TEXT SHOWN:
British journalist Dom Phillips, right, and a Yanomami Indigenous man in Maloca Papiu village, Roraima state, Brazil, November 2019. Photo / AP

The Javari Valley in the Amazon rainforest is one of the most isolated places on the planet. It is a densely forested Indigenous reserve the size of Maine where there are virtually no roads, trips can take a week by boat and at least 19 Indigenous groups are believed to still live without outside contact.

The reserve is also plagued by illegal fishing, hunting and mining, a problem exacerbated by government budget cuts under President Jair Bolsonaro. Now local Indigenous people have started formally patrolling the forest and rivers themselves, and the men who exploit the land for a living have responded with increasingly dire threats.

That tension was the kind of story that has long attracted Dom Phillips, a British journalist in Brazil for the past 15 years, most recently as a regular contributor to The Guardian. Last week, Phillips arrived in the Javari Valley to interview the Indigenous patrols for a book. He was accompanied by Bruno Araújo Pereira, an expert on Indigenous groups who had recently taken leave from the Brazilian government in order to aid the patrols.

About 6am Saturday, the two men were with a patrol, stopped along a snaking river, when another boat approached, according to officials at Univaja, a Javari Valley Indigenous association that helps organise the patrols. The approaching vessel carried three men known to be illegal fishermen, Univaja said, and as it passed, the men showed the patrol boat their guns. It was the kind of threat that Univaja had been recently reporting to authorities.

TASK DESCRIPTION:
According to the text about the Javari Valley, how many Indigenous groups are believed to still live there without outside contact?

SUPPLIED ENTRIES:
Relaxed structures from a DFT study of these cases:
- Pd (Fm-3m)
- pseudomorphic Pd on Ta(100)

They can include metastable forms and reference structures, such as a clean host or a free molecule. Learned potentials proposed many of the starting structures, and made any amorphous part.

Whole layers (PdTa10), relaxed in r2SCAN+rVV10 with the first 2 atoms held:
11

---

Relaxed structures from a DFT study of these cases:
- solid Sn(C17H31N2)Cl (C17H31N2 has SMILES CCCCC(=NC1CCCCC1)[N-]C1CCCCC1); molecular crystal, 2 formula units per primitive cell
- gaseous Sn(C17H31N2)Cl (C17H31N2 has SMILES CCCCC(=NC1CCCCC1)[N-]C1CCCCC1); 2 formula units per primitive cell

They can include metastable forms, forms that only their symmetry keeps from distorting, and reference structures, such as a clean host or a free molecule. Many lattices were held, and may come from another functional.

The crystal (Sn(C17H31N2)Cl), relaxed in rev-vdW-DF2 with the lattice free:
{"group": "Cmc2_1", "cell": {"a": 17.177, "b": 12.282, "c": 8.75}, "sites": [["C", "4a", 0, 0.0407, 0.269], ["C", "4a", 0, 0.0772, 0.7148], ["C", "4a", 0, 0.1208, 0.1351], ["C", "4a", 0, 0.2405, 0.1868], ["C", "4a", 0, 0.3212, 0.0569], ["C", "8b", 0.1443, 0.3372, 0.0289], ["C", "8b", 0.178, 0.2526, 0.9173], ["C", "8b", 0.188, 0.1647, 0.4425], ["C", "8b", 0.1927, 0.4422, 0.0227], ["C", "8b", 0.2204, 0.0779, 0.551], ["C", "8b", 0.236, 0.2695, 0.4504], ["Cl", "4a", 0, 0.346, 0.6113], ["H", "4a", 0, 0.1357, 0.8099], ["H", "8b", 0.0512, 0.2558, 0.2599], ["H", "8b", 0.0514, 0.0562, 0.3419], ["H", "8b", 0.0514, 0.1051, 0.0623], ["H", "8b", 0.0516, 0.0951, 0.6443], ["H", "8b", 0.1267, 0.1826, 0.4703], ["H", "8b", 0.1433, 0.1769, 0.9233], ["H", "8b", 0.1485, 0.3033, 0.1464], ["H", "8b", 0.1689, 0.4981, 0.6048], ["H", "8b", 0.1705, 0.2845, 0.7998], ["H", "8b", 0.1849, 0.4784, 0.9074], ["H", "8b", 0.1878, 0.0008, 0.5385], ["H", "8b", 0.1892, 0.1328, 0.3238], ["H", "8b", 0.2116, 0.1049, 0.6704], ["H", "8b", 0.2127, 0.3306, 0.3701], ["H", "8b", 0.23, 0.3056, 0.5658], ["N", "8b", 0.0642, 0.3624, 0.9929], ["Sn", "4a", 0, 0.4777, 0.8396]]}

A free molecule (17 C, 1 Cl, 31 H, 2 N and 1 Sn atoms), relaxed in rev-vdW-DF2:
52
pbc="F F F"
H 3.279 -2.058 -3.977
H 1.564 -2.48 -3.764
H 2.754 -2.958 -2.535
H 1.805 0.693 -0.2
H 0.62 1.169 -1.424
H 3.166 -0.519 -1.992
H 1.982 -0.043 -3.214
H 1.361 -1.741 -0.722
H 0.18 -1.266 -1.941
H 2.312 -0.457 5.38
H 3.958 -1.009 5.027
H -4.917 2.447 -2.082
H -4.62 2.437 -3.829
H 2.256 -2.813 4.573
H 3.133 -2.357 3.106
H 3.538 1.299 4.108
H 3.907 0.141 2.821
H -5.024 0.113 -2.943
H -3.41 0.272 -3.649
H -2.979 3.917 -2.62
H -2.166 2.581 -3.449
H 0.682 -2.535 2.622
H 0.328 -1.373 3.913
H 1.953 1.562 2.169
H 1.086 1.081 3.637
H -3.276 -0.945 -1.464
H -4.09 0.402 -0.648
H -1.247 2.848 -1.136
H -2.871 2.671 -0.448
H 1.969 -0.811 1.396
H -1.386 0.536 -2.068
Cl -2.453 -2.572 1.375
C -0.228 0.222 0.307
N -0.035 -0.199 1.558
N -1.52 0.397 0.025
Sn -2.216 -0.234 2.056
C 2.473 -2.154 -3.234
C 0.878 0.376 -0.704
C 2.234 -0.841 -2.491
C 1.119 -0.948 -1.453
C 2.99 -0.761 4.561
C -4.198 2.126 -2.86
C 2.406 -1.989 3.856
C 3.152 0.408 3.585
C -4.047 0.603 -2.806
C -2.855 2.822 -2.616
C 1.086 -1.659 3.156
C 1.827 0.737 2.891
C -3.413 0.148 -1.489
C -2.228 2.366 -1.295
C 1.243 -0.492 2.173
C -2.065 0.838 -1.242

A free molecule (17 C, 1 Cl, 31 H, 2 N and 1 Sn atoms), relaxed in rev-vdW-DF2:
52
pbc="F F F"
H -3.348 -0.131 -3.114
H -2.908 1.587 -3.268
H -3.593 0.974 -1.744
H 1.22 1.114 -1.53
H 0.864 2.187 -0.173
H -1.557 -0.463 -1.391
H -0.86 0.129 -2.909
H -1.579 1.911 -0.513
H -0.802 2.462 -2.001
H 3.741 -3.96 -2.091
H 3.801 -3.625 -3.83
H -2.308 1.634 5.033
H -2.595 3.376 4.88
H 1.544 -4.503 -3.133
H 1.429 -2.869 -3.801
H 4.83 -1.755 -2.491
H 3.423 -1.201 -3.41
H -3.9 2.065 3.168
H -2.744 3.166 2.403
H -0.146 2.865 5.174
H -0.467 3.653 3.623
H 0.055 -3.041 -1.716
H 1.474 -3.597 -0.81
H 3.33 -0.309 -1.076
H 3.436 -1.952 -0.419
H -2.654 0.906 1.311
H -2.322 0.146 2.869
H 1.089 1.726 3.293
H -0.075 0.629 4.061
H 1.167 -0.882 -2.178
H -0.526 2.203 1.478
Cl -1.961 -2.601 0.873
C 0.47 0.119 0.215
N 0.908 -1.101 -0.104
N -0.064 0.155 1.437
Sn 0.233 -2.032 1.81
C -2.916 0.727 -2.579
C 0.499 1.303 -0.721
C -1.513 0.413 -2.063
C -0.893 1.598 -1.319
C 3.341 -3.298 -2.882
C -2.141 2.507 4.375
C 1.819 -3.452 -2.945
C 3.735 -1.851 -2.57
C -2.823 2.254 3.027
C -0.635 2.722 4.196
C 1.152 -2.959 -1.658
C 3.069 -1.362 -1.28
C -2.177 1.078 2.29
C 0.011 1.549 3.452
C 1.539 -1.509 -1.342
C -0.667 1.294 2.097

--

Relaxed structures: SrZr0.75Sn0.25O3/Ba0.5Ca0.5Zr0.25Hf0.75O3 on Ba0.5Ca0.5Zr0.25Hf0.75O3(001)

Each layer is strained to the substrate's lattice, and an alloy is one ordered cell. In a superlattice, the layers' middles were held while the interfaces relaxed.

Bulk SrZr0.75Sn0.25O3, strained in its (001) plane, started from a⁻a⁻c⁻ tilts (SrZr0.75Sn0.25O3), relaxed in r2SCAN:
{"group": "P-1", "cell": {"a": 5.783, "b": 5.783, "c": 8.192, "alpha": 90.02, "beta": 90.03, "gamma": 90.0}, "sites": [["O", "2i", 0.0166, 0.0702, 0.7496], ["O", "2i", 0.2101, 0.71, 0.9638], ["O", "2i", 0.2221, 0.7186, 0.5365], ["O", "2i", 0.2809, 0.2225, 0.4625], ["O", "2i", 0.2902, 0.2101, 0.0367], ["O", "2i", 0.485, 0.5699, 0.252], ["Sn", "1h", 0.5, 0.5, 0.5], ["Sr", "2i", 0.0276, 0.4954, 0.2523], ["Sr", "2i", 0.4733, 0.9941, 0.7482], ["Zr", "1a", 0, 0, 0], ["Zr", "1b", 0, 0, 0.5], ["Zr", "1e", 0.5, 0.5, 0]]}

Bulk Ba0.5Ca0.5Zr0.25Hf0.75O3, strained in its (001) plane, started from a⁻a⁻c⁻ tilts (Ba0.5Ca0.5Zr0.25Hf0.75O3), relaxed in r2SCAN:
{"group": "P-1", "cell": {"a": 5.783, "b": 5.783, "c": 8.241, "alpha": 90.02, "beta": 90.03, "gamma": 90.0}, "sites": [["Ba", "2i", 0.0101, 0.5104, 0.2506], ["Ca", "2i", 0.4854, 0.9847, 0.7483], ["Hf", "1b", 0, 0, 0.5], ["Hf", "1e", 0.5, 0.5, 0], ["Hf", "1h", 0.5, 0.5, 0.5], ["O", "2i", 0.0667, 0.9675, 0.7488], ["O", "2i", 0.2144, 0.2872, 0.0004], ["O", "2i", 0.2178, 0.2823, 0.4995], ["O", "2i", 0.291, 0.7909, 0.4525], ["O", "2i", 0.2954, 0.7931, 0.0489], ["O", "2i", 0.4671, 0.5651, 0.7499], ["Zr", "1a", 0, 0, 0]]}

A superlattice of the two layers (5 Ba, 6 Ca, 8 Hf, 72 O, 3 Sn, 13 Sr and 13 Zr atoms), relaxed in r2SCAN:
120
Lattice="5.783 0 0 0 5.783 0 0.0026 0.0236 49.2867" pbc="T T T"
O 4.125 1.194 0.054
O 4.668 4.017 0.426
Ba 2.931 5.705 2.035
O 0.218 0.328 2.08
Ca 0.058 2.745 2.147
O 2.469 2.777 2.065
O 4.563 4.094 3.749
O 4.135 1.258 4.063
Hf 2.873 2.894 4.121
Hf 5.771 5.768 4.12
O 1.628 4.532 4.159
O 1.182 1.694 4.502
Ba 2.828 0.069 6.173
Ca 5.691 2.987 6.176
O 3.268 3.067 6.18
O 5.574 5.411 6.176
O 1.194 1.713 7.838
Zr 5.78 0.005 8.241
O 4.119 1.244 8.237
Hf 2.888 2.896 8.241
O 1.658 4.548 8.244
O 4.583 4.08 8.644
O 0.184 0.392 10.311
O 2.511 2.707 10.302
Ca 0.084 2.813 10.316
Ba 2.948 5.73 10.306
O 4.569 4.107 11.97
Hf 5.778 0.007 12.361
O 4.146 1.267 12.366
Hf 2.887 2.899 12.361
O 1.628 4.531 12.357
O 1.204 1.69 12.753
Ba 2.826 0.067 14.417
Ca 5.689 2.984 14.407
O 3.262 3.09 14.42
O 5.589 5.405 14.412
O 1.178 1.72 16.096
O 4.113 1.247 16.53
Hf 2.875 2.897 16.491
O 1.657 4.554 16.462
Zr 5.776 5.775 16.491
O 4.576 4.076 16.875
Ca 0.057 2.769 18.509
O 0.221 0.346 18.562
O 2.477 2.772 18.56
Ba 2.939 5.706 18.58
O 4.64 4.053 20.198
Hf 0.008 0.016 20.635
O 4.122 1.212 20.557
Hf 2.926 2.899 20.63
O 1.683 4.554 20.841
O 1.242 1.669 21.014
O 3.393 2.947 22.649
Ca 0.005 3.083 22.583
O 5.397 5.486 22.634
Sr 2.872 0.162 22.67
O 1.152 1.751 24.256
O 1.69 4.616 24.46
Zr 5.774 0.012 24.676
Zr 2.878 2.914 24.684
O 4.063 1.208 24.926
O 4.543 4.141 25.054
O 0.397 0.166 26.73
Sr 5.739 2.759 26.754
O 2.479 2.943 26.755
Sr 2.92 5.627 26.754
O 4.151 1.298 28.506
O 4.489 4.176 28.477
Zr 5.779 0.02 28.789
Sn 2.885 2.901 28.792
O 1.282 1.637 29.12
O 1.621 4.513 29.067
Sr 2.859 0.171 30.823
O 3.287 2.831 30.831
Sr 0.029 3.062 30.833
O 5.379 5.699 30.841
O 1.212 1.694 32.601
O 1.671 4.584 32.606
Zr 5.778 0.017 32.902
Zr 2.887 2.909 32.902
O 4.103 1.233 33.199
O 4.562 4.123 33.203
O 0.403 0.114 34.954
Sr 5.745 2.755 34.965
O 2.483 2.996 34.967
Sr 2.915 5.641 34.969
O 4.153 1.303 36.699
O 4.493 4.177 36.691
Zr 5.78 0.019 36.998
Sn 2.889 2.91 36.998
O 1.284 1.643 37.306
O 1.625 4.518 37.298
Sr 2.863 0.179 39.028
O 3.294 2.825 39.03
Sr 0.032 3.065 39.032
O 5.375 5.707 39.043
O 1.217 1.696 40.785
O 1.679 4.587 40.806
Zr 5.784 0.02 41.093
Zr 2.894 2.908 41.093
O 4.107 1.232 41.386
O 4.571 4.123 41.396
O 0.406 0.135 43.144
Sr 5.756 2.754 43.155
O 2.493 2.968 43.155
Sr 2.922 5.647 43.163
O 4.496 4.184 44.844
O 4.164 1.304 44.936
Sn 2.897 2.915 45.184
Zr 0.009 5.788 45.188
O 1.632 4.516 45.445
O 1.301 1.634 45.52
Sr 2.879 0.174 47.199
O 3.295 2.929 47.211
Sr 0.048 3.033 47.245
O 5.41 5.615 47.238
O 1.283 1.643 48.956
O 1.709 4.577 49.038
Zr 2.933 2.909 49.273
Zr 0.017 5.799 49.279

RESPONSE TO THIS TASK:
At least 19